_WHAT IS REQUIRED_:
Use the article on a critic's response to a Lady Gaga song to answer these questions.
(a) In which edition of the Express tabloid did Shauna Miller's criticism appear?
(b) What is the title of the Lady Gaga album that has the "Burqa" song?
(c) Which song is Gaga said to have used two years ago to whip the world into "a frenzy of rainbows"?

WashPost Music Critic Insults 'Whitelady Gaga' for 'Clueless' Song on Burqas

August 14th, 2013 11:02 AM

In Tuesday's edition of the Washington Post's Express tabloid, "Sound Bets" music critic Shauna Miller was furious with Lady Gaga for having a "Burqa" song on her newest album, "Artpop."

"It sounds like a parody of a Lady Gaga song -- one about the sxy mystique of burqas. Gaga does dig a fashion burqa...But to appropriate the experiences of millions of Muslim women is clueless. 'Do you wanna see me naked, lover?/ Do you wanna peek underneath the cover?' the song goes, turning a complex culture that doesn’t belong to her into a sleazy come-on." The openly gay critic then tossed the racial insult:

Two years ago, Gaga whipped the world into a frenzy of rainbows with “Born This Way.” The future would be all inclusiveness and fabulous hats. She was also jumping the homofabulous train to a pile of money. But her reach and her music mattered to young people. If “Burqa” is her, she’s a craven culture jacker — Whitelady Gaga.

_DATA SUPPLIED_:
Simulation summary

formula	space group	system	measured	theory	remark	result
ZnGePAs	Cm	-	-	MACE-MPA-0 (machine-learned potential)	-	volume 22 Å^3/atom
Ta-Pt compound Ta₇Pt	I4/mmm	uniaxial strain ε = -0.5% along [100]	-	PET-MAD-S 1.6 (machine-learned potential)	without LO-TO splitting	maximum zone-center phonon frequency (no LO-TO splitting) 167 1/cm
potassium lanthanum oxide (KLaO₂)	P6₃/mmc	-	-	GGA-PBEsol	-	C33 100.7 GPa; C44 16.91 GPa; νH 0.297; polycrystalline longitudinal elastic wave velocity vl 4.877 km/s; aggregate shear-wave velocity VS 2.621 km/s; Debye temperature from elastic constants 330.9 K
Y2O2S	C2/c	-	Y2O2S (P-3m1): refractive index 2.15	GGA-PBEsol	-	min. optical phonon freq. at Γ (imag. as negative) 82.69 1/cm; ε∞ (isotropic average) 5.358; isotropically averaged refractive index n(λ → ∞) 2.315
cadmium gallium tin arsenide (CdGa₂SnAs₄)	I-42m	-	-	PET-MAD-S 1.6 (machine-learned potential)	-	G_VRH 30.15 GPa; modulus of elasticity (Hill average) 76.99 GPa; C11 83.22 GPa; C12 43.76 GPa; C13 44.47 GPa; C33 85.82 GPa
MgHg3ZnTe5	R3m	-	-	HSE	-	electron effective mass 0.05 m_0
barium zinc tin silicide (BaZnSnSi₂)	I-4m2	in the unit cell of BaZnAlSi₂	-	r2SCAN+SOC	-	electronic density of states near the Fermi level (within about 0.2 eV) 0.471 states/eV per atom
Mg-Sc-Ga compound MgSc₂Ga	P4/mmm	-	-	GGA-PBEsol	-	volume 20 Å^3/atom
barium zinc gallium germanide (BaZnGa₂Ge)	I-4m2	-	-	optB88-vdW	-	electronic density of states near the Fermi level (within about 0.2 eV) 0.348 states/eV per atom
calcium indium silicide (CaIn₂Si₂)	P-3m1	-	-	SCAN	-	electronic density of states near the Fermi level (within about 0.2 eV) 0.109 states/eV per atom
RbKCaSnO4	P2/m	-1.5% biaxial strain in the (001) plane	-	GGA-PBEsol	without LO-TO splitting	maximum zone-center phonon frequency (no LO-TO splitting) 522 1/cm
LuMoO₄Cl	P-1	(001) plane strained biaxially by +2%	-	PET-OMat-S (machine-learned potential)	-	energy difference ΔE with respect to the unstrained lattice 6.155 meV atom⁻¹; average in-plane normal stress (+ tensile, − compressive) 2.735 GPa
BaAgCl6	R-3m	-	-	r²SCAN	without LO-TO splitting	maximum zone-center phonon frequency (no LO-TO splitting) 258 1/cm
Ni-Au compound Ni₄Au	C2/m	in the unit cell of Pt₄Au	-	r²SCAN	-	min. optical phonon freq. at Γ (imag. as negative) -56.77 1/cm
MgZnCd5Te7	Cm	-	-	DFT-LDA	doubtful: it includes the strain energy of another functional's geometry	mixing enthalpy with respect to Imm2 Mg₂Cd₅Te₇ and Imm2 Zn₂Cd₅Te₇ 1.260 meV atom⁻¹
sodium lithium potassium iodide (NaLi₂KI₄)	I-42m	-	-	SevenNet-0 (machine-learned potential)	-	min. optical phonon freq. at Γ (imag. as negative) 34.96 1/cm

_EXPECTED ANSWER_:
(a) Tuesday's edition
(b) "Artpop"
(c) "Born This Way"